A total of between 500 and 550 Danes fought in the Spanish Civil War alongside Spanish Republicans. Most volunteers from Denmark sailed from Esbjerg on the steamer AP Bernsdorff to Belgian or French ports. From there, they travelled via Paris to Perpignan and then on foot across the Pyrenees to Figueres or by ship from Marseille to Barcelona. Besides these routes, many mariners jumped ship when they arrived in Spanish ports and joined the International Brigades.
There were Danes in all five Brigades and higher staffs, but the majority of the Danish volunteers were enrolled in the Scandinavian Company in the 11thInternational Brigade’s 3rd Battalion, Ernst Thälmann.
In the spring of 1937, these were the Danes who initiated the collection of funds for a flag inscribed ‘To DKP from the Danish front fighters in the Spanish People’s Army’.
The flag was conveyed by courier to the DKP Danish Communist Party. It was partly to serve as a greeting from the volunteers to the comrades at home and partly as a reminder that the Republic still needed international solidarity.
Above: The flag is handed over to AABI in front of the star in Rivas Vaciamadrid in 2009.
For many years, the flag hung at the first floor of the DKP’s party house in Absalonsgade in Odense. How it ended up in Odense is lost in the mists of time; maybe it was taken there following the clean-up of the party house in Dronningens Tværgade in Copenhagen in the 1950s or 1960s.
After many years of ‘smoke and steam’ the flag faded and its seams broke. A woman who was employed at the party office mended the embroidery, but around 1987 it was so faded that it was put in the attic.
It was not allowed to disintegrate in this manner, though. A small committee was established to restore and re-hang the flag. Textile conservators at Odense Museum believed that it would be better to leave the flag as it was, reasoning: ‘It has hung proudly inspiring the young at party meetings even while it was fading’ and they were right about that.
Instead, the committee agreed to get a copy of the original in ¾ size and hang it in the room among the photo boards of Lenin and Martin Andersen-Nexø. But the flag’s journey did not end there. In 1996, one of the founders of the committee contacted the the Association of Danish Spain Volunteers and Friends of the IB and handed over the flag to the Chair with the following words: ‘The flag comes from Spain and now it’s about time that it returns to Spain.’
Since then, the flag has been to Spain many times and has represented the Danish volunteers at different events. This spring, it’s 14 years since the Association was handed the flag and 73 years since it began its long journey. The flag’s long and eventful journey has ended and it has returned to Spain, probably forever.

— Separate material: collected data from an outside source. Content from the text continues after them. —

Relaxed structures: amorphous SiO2/HfO2 with an oxide layer of 50% Lu and 50% Th

Each slab has the added oxide between SiO2 below and HfO2 above. Learned potentials melted, quenched and relaxed it. DFT then relaxed only its middle, for up to 12 steps.

A slab (Hf24Lu4O110Si24Th4), relaxed in r2SCAN:
166
Lattice="10.5 0 0 0 10.5 0 0 0 30" pbc="T T F"
O 8.393 4.509 5.43
O 8.244 7.063 5.42
O 7.973 9.884 5.504
O 0.347 5.81 5.641
O 7.394 2.097 5.772
O 5.726 4.216 5.905
O 3.001 4.612 5.934
Si 9.213 5.822 5.956
O 9.852 1.128 6.108
Si 7.237 3.66 6.209
Si 8.248 0.815 6.281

On 28October 2009, the flag was officially handed over to representatives of the AABI Spanish International Brigades memorial association in the city of Rivas Vaciamadrid, situated 14 km south-east of Madrid. Plans have been made to build a museum dedicated to the fight for the defence of Madrid and here the flag will finally get the home it deserves.
We hope and believe that it will tell the story of the Danes who left for Spain to fight shoulder to shoulder with the Spanish people for a free and democratic Spain. It should also remind us that more than 200 Danes are buried in Spanish soil – no one knows where!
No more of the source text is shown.